**WORK ORDER:**
List every energy source other than nuclear that is named in the article on the Kalinin data center.

**EXCERPTED PASSAGE:**
A data center in Russia has some of the most impressive on-site power generation I ever heard of. it’s being built next to the Kalinin nuclear power plant near the town of Udomlya in the north of the country.
The new 80MW data center is being built by state-owned energy firm Rosenergoatom, which owns Kalinin, and it will have prefererential access to the plant’s output. Since Kalinin produces some 4GW of power, that should ensure energy security.
Nuclear powered data centers aren’t that unusual: it’s been pointed out that any facility in Paris will be 85 percent powered by nuclear electricity owing to the mix on the French grid. But is this a green story? With the leaders of the world meeting in Paris for the COP21 Green Summit this week, let’s have a look at whether nuclear is environmentally friendly or not.
Nuclear power produces virtually no greenhouse gas emissions, although fission reactors technically don’t produce “renewable” energy since fuel is burnt. It is possible for a “fast breeder” reactor to create more fuel than it burns, but we’ll leave that aside for now.
Despite the lack of greenhouse gases, nuclear power is highly unpopular with the green movement, although scientists have argued that environmentalists will have to accept it is necessary in order to avert climate change.
Nuclear power is suitable for base-load generation, as it can run continuously, something which many renewable sources can’t do. Wind and solar depend on the weather and the time of day, but hydroelectric and geothermal are continuously available.
Indeed, one role of Energoatom’s planned Kalinin data center is as a means to burn energy productively at times when demand doesn’t meet the steady production of the nuclear plant - a somewhat similar role to data centers in Iceland, which give a productive use to excess geothermal and hydroelectric power.

**PROVIDED MATERIAL:**
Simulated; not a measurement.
{"formula": "TiNb2Sn", "space_group": "P4_2/mmc", "property": "magnetocrystalline anisotropy and orbital moments", "method": {"name": "r²SCAN with spin–orbit coupling, by second variation with a local stand-in for r²SCAN's exchange–correlation kernel in the spins' response", "program": "dft", "known_error": "On 20 ferromagnetic metals in our tests, given their measured structures and orders, it had the measured easy direction for 15 and the anisotropy constant within a factor of two for 10, but another order can reverse its sign."}, "notes": ["Orbital moments are means over a site's atoms, within atomic spheres, in second variation, and positive where parallel to the atom's spin.", "The finest k-mesh has 2,000 points, with 90 empty bands and a smearing of 0.1 eV.", "The anisotropy is for 0 K, and includes the dipolar energy. We haven't tested the orbital moments against measurements.", "The remaining notes are on the crystal's structure and ground state.", "r²SCAN can give a metal moments that are too large, or that the real one lacks, and can choose the wrong order."], "caution": "Some of these results are doubtful; see the notes after them.", "values": {"anisotropy_constant_MJ_per_m3": -0.082, "anisotropy_energy_meV_per_magnetic_atom": -0.038, "easy_plane_at_right_angles_to": "c", "direction_is_clear_of_the_k_point_error": false, "spin_magnetisation_T": 0.2, "orbital_moments_μB": {"spins along c": {"Ti": -0.019, "Nb": -0.003}, "spins along a": {"Ti": -0.019, "Nb": -0.001}}}, "structure": {"cell": {"a": 5.265, "c": 5.332}, "sites": [["Ti", "2e", 0, 0, 0.25], ["Nb", "4k", 0.2496, 0.5, 0.5], ["Sn", "2c", 0, 0.5, 0]], "relaxed_in": "r²SCAN", "starting_structure": "a calculated one from the Open Quantum Materials Database"}, "ground_state": {"method": "r²SCAN", "program": "dft", "energy_above_hull_meV_per_atom": 44, "magnetic_order": "ferromagnetic"}, "notes_on_the_results": {"notes": ["Spin–orbit coupling is added to the collinear state by second variation. In r²SCAN the spin moments within atomic spheres are Ti 0.72, Nb 0.07 μB.", "The spins come out lying in the plane at right angles to c. Along c they cost 0.0378 meV per magnetic atom more, so K = −0.082 MJ/m³, to within about 0.045 from the k-points and their smearing. K is too near its error, so which direction is easier isn't settled.", "In meV per magnetic atom, the energy along a less that along c is made of −0.043 from spin–orbit coupling in second variation and +0.005 from the dipolar fields of every atom's moment (without a sample's shape). Half the change in each element's spin–orbit energy is Ti +0.007, Nb −0.033, Sn −0.017. That splits what two elements cause together equally between them, and would add up to the first part if second order were exact.", "The anisotropy field 2|K|/M would be 1.02 T, but no field, magnetic hardness or energy product is given as a value, since K's sign isn't settled.", "The DFT code's own check of how the spins respond is poor here, so second variation may be far off a self-consistent result.", "The remaining notes are on the crystal's structure and ground state.", "Another structure of this formula, one from OQMD in space group Ama2, lies 6 meV per atom below the crystal."]}, "run_times": {"this_property": ["r²SCAN single point with force-theorem magnetic anisotropy (8 atoms, 250 k-points, spin-polarised): 1.7 min on 4 vCPUs (Intel Xeon).", "r²SCAN single point with force-theorem magnetic anisotropy (8 atoms, 250 k-points, 2,000-point k-mesh for the non-self-consistent bands, spin-polarised): 76 s on 16 vCPUs (Intel Xeon).", "pymatgen, Ewald sums of magnetic dipoles: 1 s on 4 vCPUs (Intel Xeon).", "Together these used 27 vCPU-minutes."]}}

**ANSWER BOX:**
- Wind
- Solar
- Hydroelectric
- Geothermal